Information technology empowers law enforcement to investigate and interpret crime more efficiently. Take the example of Graffiti Tracker, which I highlighted at the Federation of Tax Administrator’s recent tech conference. Street artists commit a crime when they deface public or private property with graffiti. But it is a crime that is hard to fight because to bust an artist police normally have to catch him in the act.
Enter Tim Kephart. He studied street graffiti and became an expert on it. He recognized that each artist has a unique style and often a signature or handle.
It would be too expensive for a municipality to have Kephart circulate physically around the city investigating graffiti crime. So he invented a way to perform his expert analysis of graffiti sites, without visiting each one individually. His Graffiti Tracker service equips municipal employees (such as police officers and sanitation workers) with digital cameras sporting GPS recorders. When a city worker spots fresh graffiti, she sends a snapshot of it to a database maintained by Kephart. Each photo is tagged with date and GPS coordinates.
Kephart then analyzes the photos according to their style, location, date and so on. He profiles the most prolific offenders, and the area of their probable residence, by virtue of their recorded behavior. This intelligence tips the police on whom to be looking for, when and where.

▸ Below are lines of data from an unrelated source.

Computed values

When a free-standing 2D crystal of Mo<sub>2</sub>SSe<sub>3</sub> (space group P2<sub>1</sub>/m) (2 ML) is calculated with optB86b-vdW, the E<sub>vac</sub> − E<sub>VBM</sub> is 5.56 eV.
When a bismuth dopant on a germanium site (Bi<sub>Ge</sub>) in beta-Ge<sub>3</sub>N<sub>4</sub> (1 out of 12) is calculated with mBJ (remark: doubtful), the total magnetization of the cell is 1 μ_B.
We ran HSE06@PBE on a free-standing 2D crystal of BiSbTe<sub>3</sub> (space group R3m) (3 ML) (remark: doubtful) and found that its E<sub>vac</sub> − E<sub>VBM</sub> is 4.86 eV.
When Zn<sub>4</sub>TeSe<sub>2</sub>S (space group P-42m) is calculated with GLLB-SC, the harmonic average of the effective mass of holes over crystal directions is 0.273 mₑ.
We ran PBE on the (11-20) surface plane of In<sub>2</sub>Al<sub>3</sub>P<sub>2</sub>As<sub>3</sub> (space group R3m) (4.1 Å thick film) and found that its E<sub>vac</sub> − E<sub>VBM</sub> is 5.56 eV.
When the (001) surface plane of HfGeO<sub>4</sub> (space group P2/c) (9.9 Å thick film) is calculated with PBE, the EA is 3.07 eV.
We ran PBEsol on the (010) surface plane of Li<sub>2</sub>Ga<sub>2</sub>Se<sub>3</sub>S (space group Cm) (9.8 Å thick film) and found that its calculated VBM–CBM gap is 1.03 eV.
We ran r²SCAN+rVV10 on the (11-20) surface plane of NaYAsBr (space group R3m) (12.4 Å thick film) and found that its E<sub>vac</sub> − E<sub>VBM</sub> is 4.37 eV.
When a sheet of SnCuO2 (space group P4mm) (4 layers) is calculated with PBEsol+D3(BJ) (remark: doubtful), the density of states N(E) averaged over approximately E<sub>F</sub> ± 0.2 eV is 0.399 states/eV per atom.
When Y<sub>2</sub>Sc<sub>2</sub>InN<sub>5</sub> (space group C2/m) is calculated with PBEsol (remark: without LO-TO splitting), the top zone-centre optical mode is 588 1/cm.
We ran LDA on a thallium dopant on a mercury site (Tl<sub>Hg</sub>) in MgHgSeTe (space group R3m) (14.3% Tl doping) and found that its calculated widest DOS gap near the Fermi level E<sub>F</sub> is 0.376 eV and its calculated energy gap between occupied and unoccupied states is 0.000 eV.
We ran GFN1-xTB (tight binding) on Ge<sub>9</sub>Sn<sub>2</sub>C (space group Cm) and found that its cell volume per atom is 22.5 Å³/atom.
We ran PET-MAD-S 1.6 (machine-learned potential) on Ga<sub>2</sub>Al<sub>2</sub>SbAs<sub>3</sub> (space group R3m) (remark: doubtful: the cell is unstable against strain in DFT) and found that its elastic stiffness c44 is 33.12 GPa, its isotropic Poisson ratio (VRH) is 0.253, its hardness (Vickers, empirical estimate) is 5.562 GPa, its longitudinal sound speed in the polycrystalline material is 4.917 km s⁻¹, its polycrystalline transverse sound velocity is 2.828 km s⁻¹ and its Debye temperature (elastic) is 322.7 K.
We ran HSE06@PBE on the (11-20) surface plane of ferroelectric LiNbO<sub>3</sub> (space group R3c) (7.8 Å thick film) and found that its calculated VBM–CBM gap is 4.92 eV. Experiment gives bulk LiNbO3 (R3c) a band gap of 4.0 eV (approximate value).
When the (0001) surface plane of D019 MgCd<sub>3</sub> (10.1 Å thick film) is calculated with PBE, the mean nearest-neighbor separation is 3.146 Å, the vertical distance between the film's topmost and bottommost nuclei is 7.995 Å and the separation of the closest pair of atoms is 3.133 Å.
When a sheet of In2SbI (space group P63mc) (3 layers) is calculated with PBE+D3(BJ) (remark: doubtful), the E<sub>vac</sub> − E<sub>VBM</sub> is 4.13 eV.
When Hf3Ti (space group Imm2) is calculated with PBE (remark: doubtful: it includes the strain energy of another functional's geometry), the ΔH<sub>mix</sub> from the P63/mmc end members Hf and Ti is 29.41 meV per atom.
When Ca<sub>2</sub>Cl<sub>3</sub>F (space group Pn-3m) is calculated with PBEsol, the electron effective mass is 0.72 mₑ.
We ran HSE06@PBE on the (110) surface plane of GeSiC<sub>2</sub> (space group I-42d) (9.5-Å-thick slab passivated with hydrogen) and found that its EA is 2.30 eV.
When a sheet of PbSeO3 (space group P21/m) (3 layers) is calculated with rVV10, the electron effective mass is 0.46 mₑ.
We ran HSE06 on wurtzite ZnS (space group P63mc) and found that its calculated VBM–CBM gap is 3.55 eV. Experimentally, it has a band gap of 3.91 eV (2H, 2 K, gap at Gamma).
We ran PBEsol+D3(BJ) on Si4GeC3 (space group P-43m) (remark: doubtful) and found that its density of states N(E) averaged over approximately E<sub>F</sub> ± 0.4 eV is 0.114 states/eV per atom.
When a neutral Al interstitial in Ga5AlAs6 (space group P3m1) (36-atom cell, from the pure elements) is calculated with PBE (remark: doubtful: it includes the strain energy of another functional's geometry), the formation energy E<sub>f</sub> is 2.04 eV.
We ran r2SCAN on Ti substituting for Lu in rock-salt LuS (space group Fm-3m) (1 in 16) and found that its density of states N(E) averaged over approximately E<sub>F</sub> ± 0.4 eV is 0.390 states/eV per atom and its spin polarisation in the vicinity of the Fermi level is 3.25 %.
When the (100) surface plane of WGeSi (space group Cmcm) (4.6 Å thick film) is calculated with PBEsol, the calculated VBM–CBM gap is 0.00 eV.
When the (11-20) surface plane of Al<sub>5</sub>P<sub>3</sub>As<sub>2</sub> (space group R3m) (7.9 Å thick film) is calculated with PBEsol, the mean nearest-neighbor separation is 2.358 Å, the vertical distance between the film's topmost and bottommost nuclei is 6.586 Å and the separation of the closest pair of atoms is 2.324 Å.
When the (10-10) surface plane of ThNiIn (space group P-62m) (6.3 Å thick film) is calculated with PBEsol, the density of states N(E) averaged over approximately E<sub>F</sub> ± 0.2 eV is 1.128 states/eV per atom.
We ran MACE-MPA-0 (machine-learned potential) on a manganese dopant on a titanium site (Mn<sub>Ti</sub>) in HfTiSi<sub>2</sub> (space group Pmc2<sub>1</sub>) (1 out of 8) and found that its substitutional energy is 1.64 eV.
We ran PBE on a neutral vacancy on the carbon sublattice (V<sub>C</sub>) in TaNbC<sub>2</sub> (space group R-3m) (28-atom simulation cell) and found that its density of states N(E) averaged over approximately E<sub>F</sub> ± 0.4 eV is 0.355 states/eV per atom.
When the (100) surface plane of TeO<sub>3</sub> (space group Pnma) (7.9 Å thick film) is calculated with PBE, the specific surface energy is 1.12 J/m2.
When Ge<sub>2</sub>SnSiO<sub>8</sub> (space group P1) is calculated with PBEsol (remark: doubtful), the harmonic average of the effective mass of holes over crystal directions is 7.019 mₑ.
We ran LDA on a sheet of Sb2SSeTe (space group R3m) (3 layers) (remark: doubtful) and found that its EA is 4.89 eV.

[Update: When I originally wrote this post in 2007 Graffiti Tracker used GPS-enabled digital cameras. Now, 2011, the Los Angeles police are using a similar method to fight graffiti. But rather than cameras, they rely on smart phones, which make more economic sense. Smart phones can perform many services that cameras cannot perform. So the cost of equipping city workers with smart phones can be justified by many purposes beyond just fighting graffiti.]
Graffiti Tracker is a specific instance of a larger idea. If law enforcement can gather good digital clues into a database, it can economically hire an expert investigator to shift and interpret them.
I dreamed up an example of this idea for the tax conference, although I stressed this was just an abstract example and not a suggestion for implementation. A state tax authority could use the Web to gather information about meetings, conventions and events, large and small, to be held within its borders. The Web is bursting with this information, and the detail swells larger every day. When these meetings attract out-of-state workers, the state could require the workers to pay income tax on the wages and salary they earned while in the state.
In order to make intelligent use of the “clues” available on the Web, the state could hire and train “experts” from a low-wage locale such as India or Bangladesh. These experts (analogs to Tim Kephart) could economically divine which out-of-state workers and employers should receive tax notices and audits.
Please don’t misunderstand. I’m not recommending a state do this! All I am doing is illustrating how technology can allow the talents of a law enforcement expert to be employed more economically.
P.S. If a business doesn't want tax authorities to gather intelligence from its web site, it might post terms of service that forbid such snooping. The terms would be like a form of end user license agreement (EULA) or no trespassing sign that advance the legal rights of the web site owner. This idea is not legal advice, but it is something to think about.